You pass the input image as base64-encoded image bytes or as a reference to an image in an Amazon S3 bucket. If you use the AWS CLI to call Amazon Rekognition operations, passing image bytes is not supported. The image must be either a PNG or JPEG formatted file.

Optional Parameters

You can specify one or both of the GENERAL_LABELS and IMAGE_PROPERTIES feature types when calling the DetectLabels API. Including GENERAL_LABELS will ensure the response includes the labels detected in the input image, while including ``IMAGE_PROPERTIES ``will ensure the response includes information about the image quality and color.

When using GENERAL_LABELS and/or IMAGE_PROPERTIES you can provide filtering criteria to the Settings parameter. You can filter with sets of individual labels or with label categories. You can specify inclusive filters, exclusive filters, or a combination of inclusive and exclusive filters. For more information on filtering see Detecting Labels in an Image.

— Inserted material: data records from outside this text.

## trigonal K3LaU2O9 in P-3m1, trigonal
ML-r2SCAN shifted to the HSE06 gap+SOC results
ordinary refractive index at 589 nm: 2.01

## trigonal Ru34AlO2 in P-3m1, trigonal
ML-DFT-r2SCAN results
crystal binding energy relative to isolated atoms: 6.16 eV/atom

## V7CuRu3Se4 in Cm
ML-DFT-r2SCAN results
Im ε_inter at ħω = 1.5 eV: 29.8

## tetragonal Na2VPb in P4/mmm, tetragonal
ML-DFT-r2SCAN results
magnitude of the spin polarisation P at the Fermi energy: 0.1 %

## orthorhombic Ca3SnPbS7 in Pbam, orthorhombic
ML-DFT-r2SCAN results
energy separation between the two lowest conduction bands: 0.26 eV

## Y2PuO6 in Immm
ML-r2SCAN shifted to the HSE06 gap results
photovoltaic efficiency limit of a 0.5 μm film from direct optical transitions: 21.2 %

## tetragonal Sr2IrAu3Co4 in P-4m2, tetragonal
ML-DFT-r2SCAN results
CIE 1976 lightness: 79.5

## tetragonal Cu2Ga3 in P4mm, tetragonal
ML-DFT-r2SCAN results
Im ε_inter at ħω = 5 eV: 5.64

## tetragonal BaZrPd6 in P4/mmm, tetragonal
ML-DFT-r2SCAN results
Im ε_inter at ħω = 2 eV: 26.8

## rhombohedral La2Sb2I15 in R-3m, rhombohedral
ML-DFT-r2SCAN results
density of states at the Fermi level: 0.310 per eV per atom

## cubic TiAl7 in Fm-3m, cubic
ML-DFT-r2SCAN results
volume-normalised absorption cross-section of a small spherical particle in water over 700–1350 nm: 2.26 μm²/μm³

## Mg2CdBeSe4 in P1
ML-r2SCAN+rVV10 and r2SCAN results
Frohlich coupling strength for holes: 1.33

When getting labels, you can specify MinConfidence to control the confidence threshold for the labels returned. The default is 55%. You can also add the MaxLabels parameter to limit the number of labels returned. The default and upper limit is 1000 labels. These arguments are only valid when supplying GENERAL_LABELS as a feature type.

Response Elements

For each object, scene, and concept the API returns one or more labels. The API returns the following types of information about labels:

Name - The name of the detected label.
Confidence - The level of confidence in the label assigned to a detected object.
Parents - The ancestor labels for a detected label. DetectLabels returns a hierarchical taxonomy of detected labels. For example, a detected car might be assigned the label car. The label car has two parent labels: Vehicle (its parent) and Transportation (its grandparent). The response includes the all ancestors for a label, where every ancestor is a unique label. In the previous example, Car, Vehicle, and Transportation are returned as unique labels in the response.
Aliases - Possible Aliases for the label.
Categories - The label categories that the detected label belongs to.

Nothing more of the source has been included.